FRESNO — The agency that operates commuter trains in the Bay Area has been selected by a consortium of Central Valley counties to orchestrate the transition of Amtrak service from the state Department of Transportation.
The San Joaquin Joint Powers Authority, representing 10 counties in the Central Valley and the East Bay, voted Friday to hire the San Joaquin Regional Rail Commission to handle the takeover of Amtrak's San Joaquin trains, which run through the valley from Sacramento and Oakland in the north to Bakersfield in the south.
A formal contract for the transition is expected to be approved by the board of the newly formed San Joaquin JPA in September.
The San Joaquin Regional Rail Commission operates the Altamont Commuter Express trains between Stockton and San Jose, and for months has been volunteering its staff to help the new valley joint powers group get started.
The Stockton-based SJRRC was chosen over a proposal by the Bay Area Rapid Transit District, which operates the BART commuter system throughout the San Francisco Bay Area. BART also provides day-to-day management for Amtrak's Capitol Corridor service between Sacramento and San Jose.
The SJRRC offered a three-year contract proposal for a price of about $3.5 million, compared with BART's contract proposal of more than $3.8 million, according to Rosa Park, deputy director of the Stanislaus Council of Governments and a member of a panel that screened the two bids.
Making rail policy
The San Joaquin Joint Powers Authority was officially formed in March to take over the oversight and policy-making for the Amtrak San Joaquin Corridor. The corridor is one of the five busiest Amtrak lines in the nation, with more than 1.1 million passengers last year. The service has been under the control of Caltrans for years, and the state's subsidy of the San Joaquin trains amounted to about $90 million last year.

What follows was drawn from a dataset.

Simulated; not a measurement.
{"formula": "Ag2MgCoF6", "space_group": "P2_1/c", "property": "magnetic ordering temperature, exchange couplings and magnons", "method": {"name": "r²SCAN+U (U = 2.3 eV on Co) fit to collinear orders' energies, with a classical Monte Carlo", "program": "The DFT code and UppASD 6.0.2", "known_error": "On oxides and fluorides with a U it was mostly too low, and came within a quarter of the measured ordering temperature for 7 of 9 in our first test but only 1 of 11 in a second, where it gave 0.1 to 2 times the measured one, and it was far too high for a ferromagnetic iodide."}, "notes": ["These values belong to the calculated collinear order, which may well not be the real one, and another order would have others.", "The couplings are from the energies of collinear orders, with the relaxed crystal held. 17 runs were made, in cells of up to 40 atoms. The k-meshes have 16 to 36 points.", "The model leaves out anisotropy, which can hold a collinear order against a small gain.", "The Curie–Weiss temperature is much rougher than an ordering temperature, and can have the wrong sign where couplings compete.", "A coupling's neighbours are the number of such pairs that an atom of its first site has, on average.", "With the same couplings, quantum spins S would have mean-field and Curie–Weiss temperatures (S + 1)/S times as large as these classical ones.", "With a U the couplings and magnons may still be too strong. Classical spins order too low, which can hide that in the temperature.", "The remaining notes are on the crystal's structure and ground state.", "In our tests on five chlorides and bromides, the gap in r²SCAN with a U was up to 1.5 eV too narrow. We have tested no fluoride, whose gap may be several eV too narrow.", "r²SCAN+U can choose the wrong magnetic order, or give one to a crystal that really has none."], "caution": "Some of these results are doubtful; see the notes after them.", "structure": {"cell": {"a": 5.594, "b": 5.583, "c": 9.615, "beta": 125.43}, "sites": [["Ag", "4e", 0.2439, 0.0238, 0.7504], ["Mg", "2a", 0, 0, 0], ["Co", "2d", 0.5, 0, 0.5], ["F", "4e", 0.1757, 0.2273, 0.4563], ["F", "4e", 0.2296, 0.7223, 0.4594], ["F", "4e", 0.3263, 0.0149, 0.246]], "relaxed_in": "r²SCAN+U (U = 2.3 eV on Co)", "starting_structure": "a calculated one from the Alexandria database"}, "values": {"neel_temperature_K": null, "mean_field_temperature_K": null, "curie_weiss_temperature_K": -1.6, "model_keeps_the_order": false, "magnon_bandwidth_meV": null, "mean_spins_with_what_they_induce_μB": {"Co": 3.0}, "chief_couplings": [{"pair": "Co–Co", "distance_Å": 5.57, "neighbours": 2, "spins": "parallel", "J_meV": -0.06}, {"pair": "Co–Co", "distance_Å": 5.57, "neighbours": 2, "spins": "parallel", "J_meV": -0.04}, {"pair": "Co–Co", "distance_Å": 5.57, "neighbours": 4, "spins": "opposed", "J_meV": -0.03}, {"pair": "Co–Co", "distance_Å": 5.57, "neighbours": 4, "spins": "opposed", "J_meV": -0.02}, {"pair": "Co–Co", "distance_Å": 7.9, "neighbours": 2, "spins": "parallel", "J_meV": 0.0}]}, "ground_state": {"method": "r²SCAN+U", "program": "dft", "energy_above_hull_meV_per_atom": 2, "magnetic_order": "antiferromagnetic", "kind_of_order_is_decided_in_this_method": false}, "notes_on_the_results": {"notes": ["They are fitted to E = −Σ J e·e over pairs of unit vectors, so a positive J favours parallel spins. There are 6 couplings, out to 7.9 Å, which take in those of longer bonds. Of the couplings, 1 is too small to tell from none, and taken as none. The fit has no separate term for one bond within that reach, at 7.90 Å, so its coupling is either missing or taken in by others. The fit misses the energies by 0.00 meV per spin, where those energies span 0.31 meV per spin. One of the orders lies 0.10 meV per spin below the calculated order.", "All of one atom's couplings add up to: Co +0.01 meV. In such a sum each counts as positive where it favours this order. In the model, parallel spins lie 0.21 meV per spin above this order, with the structure held.", "Cooled in UppASD, the model ends in a spiral or canted state, 0.10 meV per spin below this order. That gain is 96.3% of the cooled state's energy. In that state the Co–Co pairs at 5.57 Å that are parallel in this order have a mean cosine of −1.00, and the Co–Co pairs at 5.57 Å that are opposed in this order have a mean cosine of 0.00.", "In a classical Monte Carlo (UppASD) the cooled state orders at 0.32 K, against 0.77 K in mean field. Since that state isn't the collinear order that was calculated, neither of its temperatures is given as a value. In one direction its order has next to no stiffness, since its layers or chains are hardly coupled or since couplings cancel, and a lone layer or chain of such spins never quite orders. So the Monte Carlo's figure is only an estimate: the temperature at which the order spreads across the finite sample that was simulated, or across one of its layers. Whether and where the real crystal orders would depend on its anisotropy and on quantum fluctuations, which are left out.", "The remaining notes are on the crystal's structure and ground state.", "The magnetic order is undecided, since the lowest states are too close to rank with confidence.", "The gap depends on the order: in r²SCAN+U and on the same k-points, another state, with a net moment of 3.0 μB per formula unit, has a gap that is 0.07 eV narrower."]}, "run_times": {"this_property": ["r²SCAN+U single point, 16 runs (spin-polarised): from 10 s (20 atoms, 36 k-points) to 28 s (40 atoms, 18 k-points) on 16 vCPUs (AMD EPYC), summing to 5.0 min.", "r²SCAN+U single point (20 atoms, 36 k-points, spin-polarised): 18 s on 4 vCPUs (AMD EPYC).", "UppASD, classical Heisenberg Monte Carlo temperature scan with the model's ground state (2 spins and 14 couplings per cell, supercells of some thousands of spins): 70 s on 16 vCPUs (Intel Xeon).", "Together these used 1.7 vCPU-hours."]}}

But leaders up and down the valley believe local control will foster improved service, even as Caltrans remains responsible for the financial subsidy.
Under Caltrans' management, the San Joaquin line grew from eight daily Amtrak passenger trains four northbound and four southbound in 1998 to 12 last year. During the same period, however, the Capitol Corridor line operated by a joint powers agency similar to the new San Joaquin Valley group increased its Amtrak service from eight daily trains to 32.
JPA members said they also want to ensure that Amtrak service to small towns up and down the valley remains vital and is not diminished as California works on developing a high-speed rail network connecting San Francisco and Los Angeles, by way of the San Joaquin Valley.
"It's not a secret we've had about our relationship we've had with high-speed rail," said Kings County Supervisor Doug Verboon, whose board is suing the California High-Speed Rail Authority to block its planned bullet-train system. "We look forward to protecting our Amtrak service in our community right now. That's our main focus, to enhance what we have now and make it better."